Among the records below, how many lines contain the word "field"? The answer is a single number.

[[ RECORD EXTRACTS open ]]

DFT results

## Ga2LuLaO6 (R32, #155)
r²SCAN results
calculated electronic band gap: 4.5 eV

## NbTiSe (P4/nmm, #129)
r2SCAN+D3(BJ) results
calculated electronic band gap: 0.0 eV

## NiPd2Pt2Fe4 (C2/m, #12), (100) surface, thickness t = 16.1 Å
GGA-PBEsol results
calculated electronic band gap: 0.0 eV

## Ti2MoC3 (Pnma), (001) surface, 13.7 Å film
HSEsol results
calculated electronic band gap: 0.0 eV

## Pd3Se4 (C2/m, #12), (110) surface, thickness t = 10.9 Å
HSE results
calculated electronic band gap: 0.0 eV

## Al2Pt8Rh (C2/m, #12), (100) surface, thickness t = 13.3 Å
HSE results
calculated electronic band gap: 0.0 eV

## HfIn2SiO7 (Cm, #8), (010) surface, thickness t = 4.4 Å
r²SCAN results
calculated electronic band gap: 2.6 eV

## Au2RhSc3 (P4/mmm, #123)
HSE12s+SOC results
calculated electronic band gap: 0.0 eV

DFT results

LaYZr2O7 (Imma) was studied in r2SCAN, where its elastic constant C11 equals 308 GPa, its elastic constant C12 equals 113 GPa, its elastic constant C13 equals 111 GPa, its elastic constant C22 equals 283 GPa, its elastic constant C23 equals 109 GPa and its elastic constant C33 equals 299 GPa.
Within r2SCAN, LiLuW2O8 (P2/c) is found to have an elastic constant C46 of 14.9 GPa.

We ran SevenNet-0 (machine-learned potential) on ordered Mg$_{0.5}$Hg$_{0.5}$O [No. 166] (uniaxial strain ε = +2.4% along [0001]) and found that its mean atomic volume is 14 Å3/atom.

Calculated properties

compound & space group & case & theory & result \\
\hline
ordered Hg₀.₂₅Zn₀.₇₅Te & Pmn2₁ & at 300 K & r2SCAN+rVV10 & lattice heat conductivity 2.4 W/m·K; isotopically pure lattice thermal conductivity 2.4 W/m·K; polycrystalline lattice thermal conductivity (100 nm grain size) 1.4 W/m·K; thermal diffusivity due to phonons 1.8 mm²/s; constant-volume heat capacity 1.36 MJ/(m³ K); anharmonic phonon line width in % of frequency (heat-capacity-weighted average) 1.6 \\
α-NaAlO2 & R-3m & at 600 K & DFT (r2SCAN) & lattice heat conductivity 10 W/m·K; isotopically pure lattice thermal conductivity 10 W/m·K; polycrystalline lattice thermal conductivity (100 nm grain size) 8.9 W/m·K; thermal diffusivity due to phonons 2.6 mm²/s; constant-volume heat capacity 4.03 MJ/(m³ K); anharmonic phonon line width in % of frequency (heat-capacity-weighted average) 2.6 \\
Ba₃P₃N₇ & P2/c & at 300 K & DFT (r2SCAN) & lattice heat conductivity 6.3 W/m·K; isotopically pure lattice thermal conductivity 6.3 W/m·K; polycrystalline lattice thermal conductivity (100 nm grain size) 3.4 W/m·K; thermal diffusivity due to phonons 3.4 mm²/s; constant-volume heat capacity 1.83 MJ/(m³ K); anharmonic phonon line width in % of frequency (heat-capacity-weighted average) 1.1 \\
CaY₂Si₂S₈ & Cc & at 300 K & DFT (r2SCAN) & κ_L along a 0.54 W/m·K; lattice thermal conductivity κ_l in the b direction 0.54 W/m·K; phonon thermal conductivity parallel to c 0.70 W/m·K \\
Calculated properties

Calculations on a substitutional Hf atom (Hf_Cu) in fcc Cu (substitution level 1/27) with vdW-DF yield a density of states within about 0.4 eV of the Fermi level of 0.329 states/eV per atom.

Calculations on a (11-20)-oriented surface of MgZnO2 in #156 (9.9 Å thick) with DFT-PBE yield an electron affinity of 3.68 eV.

With DFT-PBEsol, we obtain for a (010)-oriented surface of RuWO5 in #38 (7.8 Å thick) a work function of 5.29 eV.

Calculations on a (010)-oriented surface of Pt5NiSi3 in #38 (16.9 Å thick) with DFT-r2SCAN (remark: doubtful: it includes the strain energy of another functional's geometry) yield a surface energy of 1.55 J/m2.

With DFT-HSE06, we obtain for a neutral S vacancy (next to 2 Bi and 4 Sb) in a sheet of BiSbSTe2 (20-atom cell) a calculated widest gap near the Fermi level of 0.826 eV and a calculated gap between filled and empty levels of 0.543 eV.

With DFT-PBE, we obtain for the (110) surface of Fe3NiB2 in Fmm2 (7.0 Å film) a work function of 4.29 eV.

Calculations on Zr substituting for Hf in HfTaTe4 in P-3m1 (1 in 4) with r2SCAN+D3(BJ) yield a lattice constant a of 3.827 Å, a lattice constant c of 13.58 Å, a mean distance from the doped site to its 6 nearest neighbours of 2.873 Å and a change in volume per atom of -0.085 %.

Calculations on a (100)-oriented surface of WRuO4 in #65 (10.1 Å thick) with DFT-PBEsol yield a surface energy of 1.70 J/m2.

Calculations on a (100)-oriented surface of Ag3In in #12 (10.1 Å thick) with DFT-PBE yield a mean distance to the nearest neighbour of 2.919 Å, a distance between the film's outermost nuclei of 8.174 Å and a shortest distance between two atoms of 2.883 Å.

Calculations on GaAlNAs in #156 with DFT (LDA) yield an energy of formation of -0.56 eV/atom.

With PBEsol+D3, we obtain for BaSrCd4P4 in C2/m a volume of 23.4 Å³/atom.

Calculations on the (11-20) surface of CaCdF4 in R-3m (3.8 Å film) with GLLB-SC yield a calculated band gap of 8.44 eV.

With DFT (LDA), we obtain for Nb2VSn in #40 a density of states within about 0.2 eV of the Fermi level of 1.422 states/eV per atom.

With DFT-PBE, we obtain for a (001)-oriented surface of ScAlO3 in #12 (19.2 Å thick) a calculated band gap of 3.89 eV.

With DFT (LDA), we obtain for a free-standing 2D crystal of InGaSe2 in #8 (4L) (remark: doubtful) an ionization energy of 5.29 eV.

Calculations on a B atom occupying a C lattice site (B_C) (next to 3 Nb and 3 Ta) in Ti2NbTa2C5 in #160 (20% B doping) with DFT-PBE yield a density of states within about 0.4 eV of the Fermi level of 0.302 states/eV per atom.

Calculated properties

crystal	case	functional	remark	result
the gas-phase dissociative ionization e⁻ + GeH3(NHMe) → GeH3 + NHMe⁺ (rearranged) + 2 e⁻	-	B2GP-PLYP-D3(BJ)//ωB97X-D3(BJ)	not checked against measurements	thermochemical threshold energy at 0 K 9.24 eV
isolated system of one neutral hydrogen atom and one neutral silver atom	lowest-lying state found, rV(r)/(Z_1Z_2) in atomic units	scalar-relativistic r2SCAN	not checked against measurements	screening function (0.05 Å apart) 0.653; screening function (0.07 Å apart) 0.571; screening function (0.1 Å apart) 0.475; screening function (0.125 Å apart) 0.410; screening function (0.15 Å apart) 0.357; screening function (0.2 Å apart) 0.280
[PET-OMAD-S+D3(BJ) (machine-learned potential)] rocksalt magnesium telluride, +0.5% (001) biaxial strain: cell volume per atom = 25 Å³ per atom; vs observed: unstrained MgTe (P63mc): volume = 32.42 Å³/atom (diffraction)
[DFT-LDA] TiMo intermetallic (Cmmm), at 16 gigapascals: cell volume per atom = 14 Å³ per atom
[rev-vdW-DF2] Pb₂ZnTe₃ (lead zinc telluride) (I4̄m2): cell volume per atom = 41 Å³ per atom
[MACE-MPA-0+D3(BJ) (machine-learned potential)] TlNbC₂ (thallium niobium carbide) (P6₃mc): cell volume per atom = 16 Å³ per atom
[DFT (PBEsol)] IrCoSi₄ (iridium cobalt silicide) (R3̄m), at 2 gigapascals: cell volume per atom = 14 Å³ per atom
[DFT (PBEsol)] ordered CoGe₀.₅Si₀.₅ (P2₁), under uniaxial strain of +2% in the [100] direction: cell volume per atom = 11 Å³ per atom
[PET-OMat-S (machine-learned potential)] NaLiS2 (P3m1): cell volume per atom = 20 Å³ per atom
[EAM (force field)] Fe₂Pt₃Ni₃ intermetallic (Cmmm): cell volume per atom = 12 Å³ per atom
[SevenNet-0+D3(BJ) (machine-learned potential)] ordered BaZr₀.₅Ti₀.₅O₃ (Pmm2), -2% (001) biaxial strain: cell volume per atom = 14 Å³ per atom
[MACE-MPA-0 (machine-learned potential)] LaYGa₂O₆ (lanthanum yttrium gallium oxide) (R32): cell volume per atom = 12 Å³ per atom
[PBE+D3] LiNbO3-type ZnGeO3 (R3c), +2% biaxial strain in the (0001) plane: cell volume per atom = 10 Å³ per atom
[PET-OMat-S (machine-learned potential)] PtNi₃Ge₂Si₂ (Pm): cell volume per atom = 14 Å³ per atom
[DFT (PBEsol)] CdSiMoO₆ (P312), under uniaxial strain of +2.4% in the [11̄00] direction: cell volume per atom = 11 Å³ per atom
[EAM (force field)] L12 FeNi₃, under uniaxial strain of +1.5% in the [111] direction: cell volume per atom = 10 Å³ per atom; vs observed: unstrained FeNi3 (Pm-3m): volume = 11.14 Å³/atom (diffraction)
[DFT (PBEsol)] Sr2HgOsO6 (Fm-3m): cell volume per atom = 14 Å³ per atom
[DFT (PBEsol)] PtVSi (platinum vanadium silicide) (F4̄3m): cell volume per atom = 15 Å³ per atom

DFT results

Q: What does rigid-ion Morse (force field) give for rutile tin dioxide (P42/mnm)?
A: The V/N is 12 Å³ per atom.
In the lab, SnO2 (P42/mnm) shows a volume of 11.91 Å³/atom (diffraction).

Q: What does PET-MAD-S 1.6+D3(BJ) (machine-learned potential) give for orthorhombic In3GaP2Sb2 (Amm2)?
A: The V/N is 28 Å³ per atom.

Q: What does r2SCAN meta-GGA give for HfPdCu (P4/mmm)?
A: The V/N is 16 Å³ per atom.

Task: estimate the r2SCAN meta-GGA result for monoclinic Co3RuAg6Cu6 (Pm) (remark: doubtful).
Answer: V/N 14 Å³ per atom

Task: estimate the PET-OMAD-S (machine-learned potential) result for tetragonal HfWO4 (I41md).
Answer: V/N 12 Å³ per atom

Q: What does r2SCAN+D3(BJ)+SOC give for monoclinic Bi3SbS2Se4 (Pm)?
A: The V/N is 28 Å³ per atom.

Task: estimate the DFT (PBEsol) result for tetragonal CrRh6Pd (P4/mmm).
Answer: V/N 13 Å³ per atom

Task: estimate the PET-MAD-S 1.6 (machine-learned potential) result for Ta4CdC2P (Amm2).
Answer: V/N 15 Å³ per atom

Q: What does r2SCAN meta-GGA give for orthorhombic Y3ScPd8Cu4 (Immm)?
A: The V/N is 17 Å³ per atom.

Task: estimate the r2SCAN meta-GGA result for tetragonal MgZn2SnSe4 (I-42m).
Answer: V/N 27 Å³ per atom

Task: estimate the DFT-LDA result for monoclinic MgSn2O3 (C2/m).
Answer: V/N 16 Å³ per atom

Q: What does r2SCAN+rVV10 give for monoclinic Y2IrNi (P21/m)?
A: The V/N is 21 Å³ per atom.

crystal	space group	system	method	remark	result
InAl₃B₄As₈	Cm	Sb-for-As substitution (site 6 of 8), 1 in 24	HSE06	-	substitution energy E_sub 0.16 eV
Cr3Si-type Nb₃Si	-	Pt-for-Si substitution, 1 in 8	HSE06	-	substitution energy E_sub -0.37 eV
Si₃C₂Ge	Cm	-	LDA	doubtful: it includes the strain energy of another functional's geometry	heat of formation 0.28 eV/atom
YLu₃W₄N₁₂	C2	-	PBEsol	-	heat of formation -1.05 eV/atom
Calculated properties

Calculations on Bi2MgS4 in C2/m with DFT (r2SCAN) yield a mh* (4° from a) of 0.95 m_0, a m*h,b of 2.1 m_0 and a hole effective mass at 4° from the normal to the ab plane of 3.5 m_0.
With DFT (r2SCAN), we obtain for Cs2LiHg3F12 in R-3 a valence-band hole effective mass within the ab plane of 25 m_0.
Calculations on HoPSeS3 in P-1 with r2SCAN+rVV10 yield an effective hole mass at 10 degrees from the direction perpendicular to the a–c plane of 1.7 m_0, a hole eff. mass (10° from [101]) of 3.3 m_0 and a hole eff. mass (3° from [10−1]) of 4.3 m_0.
Calculations on MnTi(PO4)2 in P21/m with r2SCAN+U yield a hole effective mass at 10° from the c axis of 28 m_0.
Calculations on SrCe2ZnN4 in Cmcm with DFT (r2SCAN) yield an a-axis hole effective mass of 0.97 m_0, a m*h,b of 1.4 m_0 and a m*h,∥c of 6.6 m_0.
Calculations on RbNaScCl5 in C2/c with r2SCAN+rVV10 yield a m*h,b of 3.4 m_0, a mh* (10° from a) of 4.2 m_0 and a hole effective mass at 10° from the normal to the ab plane of 24 m_0.
Calculations on TlY(SO4)2 in C2/m with DFT (r2SCAN) yield a hole eff. mass (6° from [10−1]) of 3.4 m_0, a m*h,b of 6.3 m_0 and a hole eff. mass (3° from [101]) of 8.9 m_0.
Calculations on Ba3InRuIrO9 in P6_3mc with DFT (r2SCAN) yield a valence-band hole effective mass within the ab plane of 6.0 m_0 and a m*h,∥c of 26 m_0.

Formula & Space group & Method & Remark & ΔH$_{mix}$ relative to TaC (Fm$\bar{3}$m) and TaO (Fm$\bar{3}$m) [meV/atom] \\
\hline
Ta2CO & P4/mmm & PBEsol & doubtful: the cell and its end members may not have kept one structure & -50.67 \\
Computed values

| formula | space group | case | method | mean density of states in a window of roughly ±0.4 eV centred on E_F [states/eV per atom] |
|---|---|---|---|---|
| CaHf4S8 | R-3m, No. 166 | Zr(Hf) (site 1 of 2), 1 in 8 | DFT (PBEsol) | 0.305 |
| Ti10PdSb5 | C2 | neutral Sb vacancy (next to 10 Ti), 32-atom cell | DFT (PBEsol) | 1.121 |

First-principles data

Compound	Symmetry	Theory	Magnetic moment [μ_B/atom]
Fr4Sb2S5	P2/c	r2SCAN+rVV10	0.00
VMoO5	Cc	r²SCAN	0.00
BaZnO2	P3221	HSE06	0.00
Mn2Cr3O8	C2/m	r2SCAN+U	1.23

Computed values

At the r2SCAN level, a Ti_{Hf}-Sc_{Hf} pair in o-HfO2 (Pca2_1, #29) (remark: the host may rearrange around Sc_Hf–Ti_Hf(+2); the host may rearrange around Sc_Hf(+1)) shows a binding energy (positive if they attract) (Sc_Hf(+1) + Ti_Hf(+1) → Sc_Hf–Ti_Hf(+2)) of 0.01 eV. At the PBE0 level, an Y_{Zr}-Hf_{Zr} pair in baddeleyite (ZrO2) shows a binding energy (positive if they attract) (Hf_Zr(0) + Y_Zr(0) → Hf_Zr–Y_Zr(0)) of 0.01 eV and a binding energy (positive if they attract) (Hf_Zr(0) + Y_Zr(-1) → Hf_Zr–Y_Zr(-1)) of 0.01 eV. At the r2SCAN level, a Mg_{Si}-Ga_{Si} pair in alpha-quartz SiO2 (P3_221, #154) shows a binding energy (positive if they attract) (Ga_Si(-1) + Mg_Si(-1) → Ga_Si–Mg_Si(-2)) of -0.50 eV. At the r2SCAN level, Al on Zr's site next to Al on Zr's site in HfZrO4 (Pc) (an ordered alloy) shows a binding energy (positive if they attract) (Al_Zr(-1) + Al_Zr(-1) → Al_Zr–Al_Zr(-2)) of 0.17 eV. According to HSE06, a C_{O}-C_{O} pair in monoclinic Ga2O3 (remark: C_O–C_O(+4) may not be converged; the host may rearrange around C_O–C_O(+4)) has a binding energy (positive if they attract) (C_O(0) + C_O(+4) → C_O–C_O(+4)) of 2.07 eV.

[[ RECORD EXTRACTS closed ]]

EXPECTED ANSWER: 3